[QUOTED PASSAGE Boundary: Start]
Chapter 3 — What Happens When Clubs Break the Rules

The system offers a graduated menu of sanctions: warnings, fines, withholding of prize money, restrictions on registering new players for UEFA competitions, squad size reductions, exclusion from ongoing competitions, and bans from future ones. The full range exists in theory, but which level gets applied has evolved over time.

In 2014, PSG and Manchester City became the first major cases. Each club was fined €60 million — €40 million of which was conditional — and their squad registration for UEFA competitions was capped at 21 players instead of the usual 25. Transfer spending limits were also imposed. That was the first time the system showed real teeth.

In 2020, UEFA went further and banned Manchester City from the Champions League for two years. City appealed to the Court of Arbitration for Sport, which overturned the ban and reduced the penalty to a €10 million fine. Procedural issues, including time-barred evidence, were central to the ruling. Even so, the outcome fuelled broader doubts about FFP's enforcement power.

A sweeping round of sanctions came in 2022, just before the system's overhaul. PSG, Inter, Juventus, Roma, AC Milan, Marseille, Monaco, and Beşiktaş were collectively hit with fines totalling up to €172 million, conditional portions included. The amounts were not due immediately in full — they were tied to whether clubs met improvement targets.
[QUOTED PASSAGE Boundary: End]
* **YOUR TASK**
Please answer these from the chapter on clubs breaking the rules, numbering your answers to match.
1. At how many players was the UEFA squad registration of PSG and Manchester City capped in 2014?
2. Which body overturned Manchester City's two-year Champions League ban?
3. What were the 2022 fine amounts tied to?
[RECORDS SHOWN Boundary: Start]
Calculated properties

compound  space group  system  method  remark  result
PdErAs  Pnma  Al as a dilute alloying solute  DFT-r2SCAN  it replaces Er  heat of solution at saturation 2.41 eV; change of volume -3.8 Å³ per solute atom
Fe2P-type Ni2P  -  Si as a dilute alloying solute  DFT-r2SCAN  it replaces P  heat of solution at saturation -0.02 eV; change of volume 0.7 Å³ per solute atom
Ir3Ca5O12  P-62m  Co as a dilute alloying solute  DFT-r2SCAN  it replaces Ir  heat of solution at saturation 0.44 eV; change of volume -5.1 Å³ per solute atom; solute moment 0.7 μB
Rh3LaSi2  Imma  Ba as a dilute alloying solute  DFT-r2SCAN  it replaces La  heat of solution at saturation 0.07 eV; change of volume 3.6 Å³ per solute atom
AlNb4C3 MAX phase  -  Ta as a dilute alloying solute  DFT-r2SCAN  it replaces Nb  heat of solution at saturation -0.02 eV; change of volume -0.3 Å³ per solute atom
Rh3Ni3S8  R-3m  Ir as a dilute alloying solute  DFT-r2SCAN  it replaces Rh  heat of solution at saturation 0.02 eV; change of volume 0.8 Å³ per solute atom
CuTiGe  Pnma  Fe as a dilute alloying solute  DFT-r2SCAN  it replaces Cu  heat of solution at saturation 0.12 eV; change of volume 0.0 Å³ per solute atom; solute moment 2.3 μB
NiTaB2  Pnma  Ir as a dilute alloying solute  DFT-r2SCAN  it replaces Ni  heat of solution at saturation 0.90 eV; change of volume 6.1 Å³ per solute atom
211 MAX phase AlV2C  -  Ta as a dilute alloying solute  DFT-r2SCAN  it replaces V  heat of solution at saturation 0.26 eV; change of volume 4.4 Å³ per solute atom
AgTi2  I4/mmm  Si as a dilute alloying solute  DFT-r2SCAN  it replaces Ag  heat of solution at saturation 1.37 eV; change of volume -4.1 Å³ per solute atom
AlTi2N MAX phase  -  Zn as a dilute alloying solute  DFT-r2SCAN  it replaces Al  heat of solution at saturation 0.13 eV; change of volume -0.1 Å³ per solute atom
orthorhombic Mo2C  -  Co as a dilute alloying solute  DFT-r2SCAN  it replaces Mo  heat of solution at saturation 1.19 eV; change of volume -3.4 Å³ per solute atom; solute moment 1.5 μB
Nb3Si  I-4  dilute B solute on Si's site  DFT-r2SCAN  -  heat of solution at saturation 0.82 eV; change of volume -7.3 Å³ per solute atom
Mo3Co2N  P4132  dilute Si solute  DFT-r2SCAN  it replaces Co  heat of solution at saturation 0.32 eV; change of volume -0.6 Å³ per solute atom
Pt3NiSi4  P2_1/m  dilute B(Si) defect  DFT-r2SCAN  -  heat of solution at saturation 0.84 eV; change of volume -5.6 Å³ per solute atom
AgHf2  I4/mmm  V as a dilute alloying solute  DFT-r2SCAN  it replaces Ag  heat of solution at saturation 0.49 eV; change of volume -0.6 Å³ per solute atom; solute moment 2.6 μB
B27 TiSi  -  Ca as a dilute alloying solute  DFT-r2SCAN  it replaces Ti  heat of solution at saturation 2.11 eV; change of volume 12.5 Å³ per solute atom
D8m W5Si3  -  Rh as a dilute alloying solute  DFT-r2SCAN  it replaces W  heat of solution at saturation 0.92 eV; change of volume -0.8 Å³ per solute atom
FePd2  I4/mmm  dilute Sr solute  DFT-r2SCAN  it replaces Pd  heat of solution at saturation 2.74 eV; change of volume 15.8 Å³ per solute atom
rock-salt TiN  Fm-3m  Sb as a dilute alloying solute  DFT-r2SCAN  it replaces Ti  heat of solution at saturation 5.47 eV; change of volume 8.0 Å³ per solute atom
La10Si8O3  P6/mmm  Cu as a dilute alloying solute  DFT-r2SCAN  it replaces Si  heat of solution at saturation 0.39 eV; change of volume -0.4 Å³ per solute atom
ZrEuSe3  Pnma  Te as a dilute alloying solute  DFT-r2SCAN  it replaces Se  heat of solution at saturation 0.22 eV; change of volume 7.2 Å³ per solute atom
1T'-MoTe2  -  Pt as a dilute alloying solute  r²SCAN+rVV10  it replaces Mo  heat of solution at saturation 0.97 eV; change of volume 5.1 Å³ per solute atom
PbAgTb  P6_3mc  S as a dilute alloying solute  DFT-r2SCAN  it replaces Pb  heat of solution at saturation 2.79 eV; change of volume -10.5 Å³ per solute atom
Cu4Hf3Si2  P-62m  Nb as a dilute alloying solute  DFT-r2SCAN  it replaces Hf  heat of solution at saturation 0.46 eV; change of volume -3.2 Å³ per solute atom
B2 CoFe  Pm-3m  Cu as a dilute alloying solute  DFT-r2SCAN  it replaces Fe  heat of solution at saturation 0.40 eV; change of volume -1.5 Å³ per solute atom
GaRu5Sc2Si2  P4/mbm  Ir as a dilute alloying solute  DFT-r2SCAN  it replaces Ru  heat of solution at saturation -0.11 eV; change of volume 0.2 Å³ per solute atom
TbRhZn  Pnma  dilute Ca solute  DFT-r2SCAN  it replaces Tb  heat of solution at saturation 0.08 eV; change of volume 0.9 Å³ per solute atom
In2AuCa  Cmcm  Zr as a dilute alloying solute  DFT-r2SCAN  it replaces Ca  heat of solution at saturation 0.98 eV; change of volume -11.8 Å³ per solute atom
Pd5Mn3  Cmmm  Al as a dilute alloying solute  DFT-r2SCAN  it replaces Mn  heat of solution at saturation 0.07 eV; change of volume -1.7 Å³ per solute atom
Ru3Ta  P-6m2  Cu as a dilute alloying solute  DFT-r2SCAN  it replaces Ta  heat of solution at saturation -1.34 eV; change of volume -6.6 Å³ per solute atom
Ga2Mo2C  P6_3/mmc  Al as a dilute alloying solute  DFT-r2SCAN  it replaces Ga  heat of solution at saturation 0.29 eV; change of volume -2.7 Å³ per solute atom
[RECORDS SHOWN Boundary: End]
* **WRITTEN ANSWER**
1. 21 players
2. The Court of Arbitration for Sport
3. Whether clubs met improvement targets